The rapidly cooling economy is both a cause and an effect of the sovereign debt crises in the euro area, and of fiscal problems elsewhere. The sovereign debt crises in a number of European countries worsened in the second half of 2011 and aggravated the weaknesses in the balance sheets of banks sitting on related assets.

Even bold steps by the Governments of the euro area countries to reach an orderly sovereign debt workout for Greece was met with continued financial market turbulence and heightened concerns of debt default in some of the larger economies in the euro zone, Italy in particular. The fiscal austerity measures taken in response are further weakening growth and employment prospects, making fiscal adjustment and the repair of financial sector balance sheets all the more challenging.

On the other hand, even United States economy is facing persistent high unemployment, shaken consumer and business confidence, and financial sector fragility.

The European Union (EU) and the United States of America form the two largest economies in the world, and they are deeply intertwined. Their problems may easily feed into each other and spread to another global recession. Developing countries, this had rebounded strongly from the global recession of 2009 and would be hit through trade and financial channels.

World trade continued to recover in 2011, though at slower pace than in 2010. After a strong recovery of more than 14 per cent in 2010, the volume of world exports in goods decelerated visibly, to 7 per cent, in 2011 .The volume growth of world trade is expected to moderate to about 5.0 per cent in 2012-2013. The dichotomy between a robust growth in trade in emerging economies and a weak one in developed economies will continue.

Growth in the euro area has slowed considerably since the beginning of 2011, and the collapse in confidence evidenced by a wide variety of leading indicators and measures of economic sentiment suggest a further slowing ahead. Under the optimistic assumption that the debt crises can be contained within a few countries, growth is expected to be only marginally positive in the euro area in 2012, with the largest regional economies dangerously close to renewed downturns and the debt-ridden economies in the periphery either in or very close to a protracted recession.

If we see the composite leading indicators released by OECD, they also indicate that though the growth seems to pick up in euro zone and remains firm in Q4 of 2012 along with the five Asian economies.

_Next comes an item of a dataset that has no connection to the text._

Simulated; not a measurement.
{"formula": "Ru", "space_group": "P6_3/mmc", "property": "a first look at the mean thermal expansion and, from orthorhombic up, each axis's", "method": {"name": "quasi-harmonic phonons in a learned potential, starting from the crystal as relaxed in r²SCAN", "program": "the learned potential PET-OMat", "settings": {"potential": "PET-OMat"}, "run_in": "PET-OMat", "by_quantity": ["bulk modulus: PET-OMat, Reuss's bound at 300 K, on a structure that the potential relaxed and DFT didn't", "Grüneisen parameter: PET-OMat, quasi-harmonic to first order, on a structure that the potential relaxed and DFT didn't, at 300 K", "heat capacity: PET-OMat, quasi-harmonic to first order, at constant pressure, on a structure that the potential relaxed and DFT didn't, at 300 K", "linear thermal expansion: PET-OMat, quasi-harmonic to first order, on a structure that the potential relaxed and DFT didn't, at 300 K; a mean over directions", "mean linear thermal expansion: PET-OMat, quasi-harmonic to first order, on a structure that the potential relaxed and DFT didn't; a mean over directions"], "in_general": "The potential, not DFT, relaxes the crystal, whose phonons are calculated with it pulled and pushed. Grüneisen's relation gives the expansion, at the volume of 0 K. A potential's phonons can change erratically with strain. Which axis expands most is often wrong. The potential gives the forces and stresses. Our own scripts relax the crystal and take its compliance and force constants by finite differences, phonopy interpolates those, and the scripts sum over the modes.", "caveats": ["This first-order formula was chosen here over the full quasi-harmonic one because it matched measured expansions better, and this crystal may have been among those compared."]}, "values": {"mean_linear_thermal_expansion_at_300_K_by_a_learned_potential_in_10⁻⁶/K": 6.7, "mean_linear_thermal_expansion_from_300_to_1000_K_by_a_learned_potential_in_10⁻⁶/K": 7.1, "mean_Grüneisen_parameter_at_300_K_by_a_learned_potential": 2.07, "thermal_pressure_coefficient_at_300_K_by_a_learned_potential_in_MPa/K": 5.77, "Reuss_bulk_modulus_at_300_K_by_a_learned_potential_in_GPa": "284.4 (and 289.4 at 0 K without vibrations)", "heat_capacity_at_constant_pressure_at_300_K_by_a_learned_potential_in_J/(K·mol_of_atoms)": 23.5, "thermal_expansion_along_a_at_300_K_by_a_learned_potential_in_10⁻⁶/K": 6.4, "thermal_expansion_along_b_at_300_K_by_a_learned_potential_in_10⁻⁶/K": 6.4, "thermal_expansion_along_c_at_300_K_by_a_learned_potential_in_10⁻⁶/K": 7.3}, "structure": {"cell": {"a": 2.704, "c": 4.261}, "sites": [["Ru", "2c", "1/3", "2/3", 0.25]], "relaxed_in": "r²SCAN", "starting_structure": "a measured one from the Crystallography Open Database"}, "notes_on_the_results": {"notes": ["Thermal expansion, quasi-harmonic to first order, in the learned potential PET-OMat, which learned PBE. The potential itself relaxed the crystal, to 13.77 Å³ per atom, and every value here is for that structure, which DFT didn't relax. The phonons are on a dense mesh, with the crystal pulled and pushed a little. The axes are those of its cell in P6_3/mmc, with a = 2.72 and c = 4.29 Å. The values along them are very unsure: the length of our pulls alone can part two equivalent directions by 10 × 10⁻⁶/K, as it did when hcp Zr was treated as orthorhombic. It leaves out electrons, spins, defects, melting and other changes of phase, and any anharmonicity beyond the modes' shift with strain.", "At 300 K the mean linear coefficient is 6.7 × 10⁻⁶/K: 6.4 across c and 7.3 along c. The mean coefficient is 3.9 at 100 K, 6.1 at 200 K, 6.9 at 400 K, 7.0 at 500 K, 7.1 at 700 K, 7.2 at 1000 K and 7.2 at 1300 K, and averages 7.1 from 300 to 1000 K. The modes and the stiffness are kept as at 0 K, so a real crystal's coefficient usually rises further when hot.", "At 300 K the coefficient is the mean Grüneisen parameter, 2.07, times the heat capacity, 2.79 J/(K cm³), over three times the bulk modulus, 287.2 GPa by Reuss's bound, all at the volume that zero-point motion gives at 0 K. The first two multiply to the thermal pressure coefficient, by which the pressure rises at fixed volume: 5.77 MPa/K.", "The lowest third of the modes, at 145 cm⁻¹ on average, have a Grüneisen parameter of 1.80, and add 2.0 × 10⁻⁶/K to the mean coefficient. For the middle third (196 cm⁻¹) those are 2.07 and 2.2, and for the highest (235 cm⁻¹) 2.37 and 2.5.", "If the cell were held, the thermal pressure would grow by 5.53 across c and 6.35 along c, in MPa/K. The compliances that turn that into strain, at the volume of 0 K, are S₁₁ + S₁₂ = 1.64, S₁₃ = −0.42 and S₃₃ = 1.89 per TPa.", "Zero-point motion changes the static crystal's volume by +0.31%, and warming to 300 K by a further +0.39%. That takes the bulk modulus from the static crystal's 289.4 GPa to 284.4. The heat capacity at 300 K is 23.2 J/(K·mol of atoms) at constant volume, and 23.5 at constant pressure."], "on_the_method": {"caveats": ["The phonons are on a dense mesh, with the crystal pulled and pushed a little. The axes are those of its cell in P6_3/mmc, with a = 2.72 and c = 4.29 Å. The values along them are very unsure: the length of our pulls alone can part two equivalent directions by 10 × 10⁻⁶/K, as it did when hcp Zr was treated as orthorhombic. It leaves out electrons, spins, defects, melting and other changes of phase, and any anharmonicity beyond the modes' shift with strain."]}}, "run_times": {"this_calculation": ["The learned potential PET-OMat, relaxation (2 atoms): 9 s on 4 vCPUs (AMD EPYC).", "The learned potential PET-OMat, relaxation, and quasi-harmonic phonons in supercells (2-atom unit cell): 29 s on 4 vCPUs (AMD EPYC).", "Together these used 2.5 vCPU-minutes."]}}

CLIS for Canada, Japan, Russia, Germany, France and the Euro Area as a whole continue to point to weak growth. In Brazil tentative signs have emerged that the positive growth momentum predicted in recent months is dissipating.

Growth in the United States slowed notably in the first half of 2011. Despite a mild rebound in the third quarter of the year, Gross Domestic Product (GDP) is expected to weaken further in 2012 and even a mild contraction is possible during part of the year under the baseline assumptions.

Japan was in another recession in the first half of 2011, resulting largely, from the disasters caused by the March earthquake.

Among the major developing countries, China's and India's GDP growth is expected to remain robust. In China and Italy, on the other hand, signs of turning points in the cycle are beginning to emerge. Tentative signs of a stabilization in growth have also emerged in India. In the United States and the United Kingdom, where consumer confidence picked up strongly last month, the CLI continues to point to economic growth firming.

Failure of policymakers, especially those in Europe and the United States, to address the jobs crisis and prevent sovereign debt distress and financial sector fragility from escalating, poses the most acute risk for the global economy in the outlook for 2012-2013. A new global recession is just around the corner. The developed economies are on the edge of a downward growth accelerated by four weaknesses that mutually reinforce each other: sovereign debt distress, fragile banking sectors, weak aggregate demand and policy paralysis caused by political gridlock and institutional deficiencies.